Confront her or not, you marriage is sort of doomed, is it not ?

talaniman
Oct 14, 2013, 03:56 PM
Was she a prostitute when you met her?

joypulv
Oct 14, 2013, 05:22 PM
'WE' are trying? I don't think so. You might be but it doesn't sound like she is.
Any confrontation is about the care of the child, not your marriage. I'd say your marriage is over.

Jake2008
Oct 14, 2013, 06:46 PM
I'm not sure I buy this at all.

I hope you are going for custody.

Fr_Chuck
Oct 15, 2013, 04:47 AM
How do you know money is not the reason, while I may not personally approve of such work, she is not the first person to do this work.

I do not know about the courts in your area, but in Texas I have known cases where women in this line of work keep custody of their children, In today's world, morality is not as important in law as it use to be.

The issue here is, that for a couple to work things out, both sides must be truthful to each other. So counseling and complete honesty must be done.

Cat1864
Oct 15, 2013, 05:48 AM
You might consider talking with her about the situation. If you want her to listen to you, calm down and listen to her. If you 'found out' from a third party, you may not have the correct information.
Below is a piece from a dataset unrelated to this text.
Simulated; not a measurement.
{"formula": "Ni3P", "space_group": "I-4", "property": "the elastic constants, and the bulk, shear and Young's moduli", "method": {"name": "small strains, starting from the crystal as relaxed in rev-vdW-DF2", "program": "VASP 6.6.1", "run_in": "rev-vdW-DF2", "as_run": ["VASP strained the relaxed crystal, in rev-vdW-DF2."], "in_general": "The cell is strained slightly along each independent direction, its atoms are relaxed, and the elastic constants are read from the stresses, in the ground state's own method and magnetic order. The moduli are Hill's means for a dense polycrystal at 0 K. They say how a perfect crystal gives at first, and nothing of when it yields or breaks. Our DFT code, VASP or ABINIT gives the forces and stresses, and our own scripts fit the constants to them. Outside our DFT code they also relax the atoms, and they correct VASP's stress for its cutoff."}, "notes": ["VASP strained the relaxed crystal, in rev-vdW-DF2."], "values": {"bulk_modulus_in_GPa": null, "shear_modulus_in_GPa": null, "Young's_modulus_in_GPa": null}, "structure": {"cell": {"a": 8.925, "c": 4.355}, "sites": [["Ni", "8g", 0.0327, 0.1346, 0.2264], ["Ni", "8g", 0.0767, 0.6118, 0.0094], ["Ni", "8g", 0.1684, 0.7205, 0.4949], ["P", "8g", 0.0482, 0.2149, 0.7304]], "relaxed_in": "rev-vdW-DF2", "starting_structure": "a measured one from the Crystallography Open Database"}, "notes_on_the_results": {"notes": ["Stiffness: no result. A strained cell's calculation didn't finish."]}, "run_times": {"this_calculation": ["The learned potential PET-OMat, finite-difference Hessian to precondition DFT's relaxation, 3 runs (16 atoms): 8 to 11 s each on 4 vCPUs (Intel Xeon), summing to 29 s.", "VASP, rev-vdW-DF2 relaxation in a fixed cell for the elastic constants, 2 runs (16 atoms, 13×13×13 k-mesh, 5 steps): 4.0 to 4.3 h each on 32 vCPUs (Intel Xeon).", "VASP, rev-vdW-DF2 relaxation in a fixed cell for the elastic constants, unfinished (16 atoms, 13×13×13 k-mesh): 10 h on 32 vCPUs (AMD EPYC).", "Together these used 586 vCPU-hours."]}}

Perhaps it is time for both of you to decide whether you are trying to fix the issues in your marriage with the hope of reuniting or you are too different to be together as a couple.
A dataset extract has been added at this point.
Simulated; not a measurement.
{"formula": "CaMg4S5", "space_group": "C2/m", "property": "orbital make-up of the electronic states", "method": {"name": "r²SCAN, with Löwdin's projections of the states", "program": "our DFT code", "known_error": "In our tests on 61 crystals, our DFT code and VASP agreed within 0.05 eV on a centre and 1 point on a share nine times in ten, but another choice of orbitals often changes a share by 10 to 60% of itself, and typically moves a centre by 0.1 eV, or by 0.3 for an early metal's d and 0.7 for a metal's p."}, "notes": ["Our DFT code projects the states on free atoms' orbitals, made orthogonal by Löwdin's method, and our own script averages over energy, so counts and shares are approximate.", "A shell's centre is the mean energy of the middle 80% of its filled states, over all its element's atoms, and its marks are the means around their 10% and 90% points. Its count includes its share of the bonds, so a formally empty shell has one too.", "Energies are from the valence-band top, and states are counted down to −17 eV. A shell may have gaps between its marks, so its centre is a mean and needn't be a level. Weight in a distant band can pull a mark far out, and the centre too.", "The shares of the highest filled and the lowest empty state are means over any states that are degenerate with them. Those within 0.3 eV can differ, since a flatter band nearby can outweigh that state.", "The empty d shell of Ca is projected on for the shares, and not for the counts.", "The d shell of Ca is wide enough to take in part of the neighbours' states, so its weight in the filled states can be too high.", "The remaining notes are on the crystal's structure and ground state.", "The gap in r²SCAN is typically 20 to 30% too narrow, by our tests."], "caution": "Some of these results are doubtful; see the notes after them.", "structure": {"cell": {"a": 12.441, "b": 3.749, "c": 9.207, "beta": 119.47}, "sites": [["Ca", "2a", 0, 0, 0], ["Mg", "4i", 0.1991, 0, 0.7941], ["Mg", "4i", 0.4014, 0, 0.5979], ["S", "2c", 0, 0, 0.5], ["S", "4i", 0.2058, 0, 0.3109], ["S", "4i", 0.3936, 0, 0.1095]], "relaxed_in": "r²SCAN", "starting_structure": "a calculated one from the Alexandria database"}, "values": {"filled_shells": {"S 3p": {"electrons_per_atom": 5.5, "centre_eV": -1.9, "lower_mark_eV": -3.7, "upper_mark_eV": -0.6}}, "shares_within_0.3_eV_of_the_valence_band_top_percent": {"S 3p": 97, "Ca 3d": 1, "the rest": 2}, "shares_within_0.3_eV_of_the_conduction_band_bottom_percent": {"Ca 3d": 47, "S 3p": 4, "the rest": 49}, "shares_of_the_highest_filled_state_percent": {"S 3p": 99, "the rest": 1}, "shares_of_the_lowest_empty_state_percent": {"Ca 3d": 67, "S 3p": 2, "the rest": 31}}, "ground_state": {"method": "r²SCAN", "program": "our DFT code", "energy_above_hull_meV_per_atom": 24, "magnetic_order": "none"}, "notes_on_the_results": {"notes": ["The rest of the states lies in shells that aren't named, such as most elements' outer s, or in no orbital, as between the atoms. At the conduction-band bottom it is so large that the named shells are a poor description. Most metals' empty p shells aren't projected on, so their neighbours' counts and shares take in part of that weight."]}, "run_times": {"this_property": ["Our DFT code, r²SCAN single point with density of states, 2 runs (10 atoms, 7×7×7 k-mesh, 16×16×16 k-mesh for the density of states): 41 to 54 s each on 16 vCPUs (AMD EPYC).", "Of these, the runs added for the analysis of the shells (methods run: r²SCAN) used 11 vCPU-minutes.", "Of these, the runs added for the analysis of the band edges (methods run: r²SCAN) used 14 vCPU-minutes.", "A calculation may also rest on runs that weren't added for it."]}}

Are you in marriage counseling? If not, you might consider it. While you may not get back together, you will need to be able to work together in raising your child. Counseling might be a way for you to learn how to keep negative thoughts and feelings about each other from influencing how you parent your daughter.

If it is legal work, she isn't 'taking it home', and she is taking precautions with her health, then there probably isn't much you can say about her job(s). You can make requests. You can calmly explain why you prefer for her to work in a different industry. You can decide that you are moving forward with your life apart from her. But you do not own her or her body. Both of you have to make the best decisions for your own lives and work together to raise your daughter whether you are a couple or not.

Whatever happens with your 'wife', I caution you to not put your daughter in the middle. Even at two years of age, do not talk bad about your 'wife' to your daughter or in front of her. You may not approve of her profession, but attempting to turn your child against her (even if that is not your intention) is not healthy for the child, emotionally or mentally.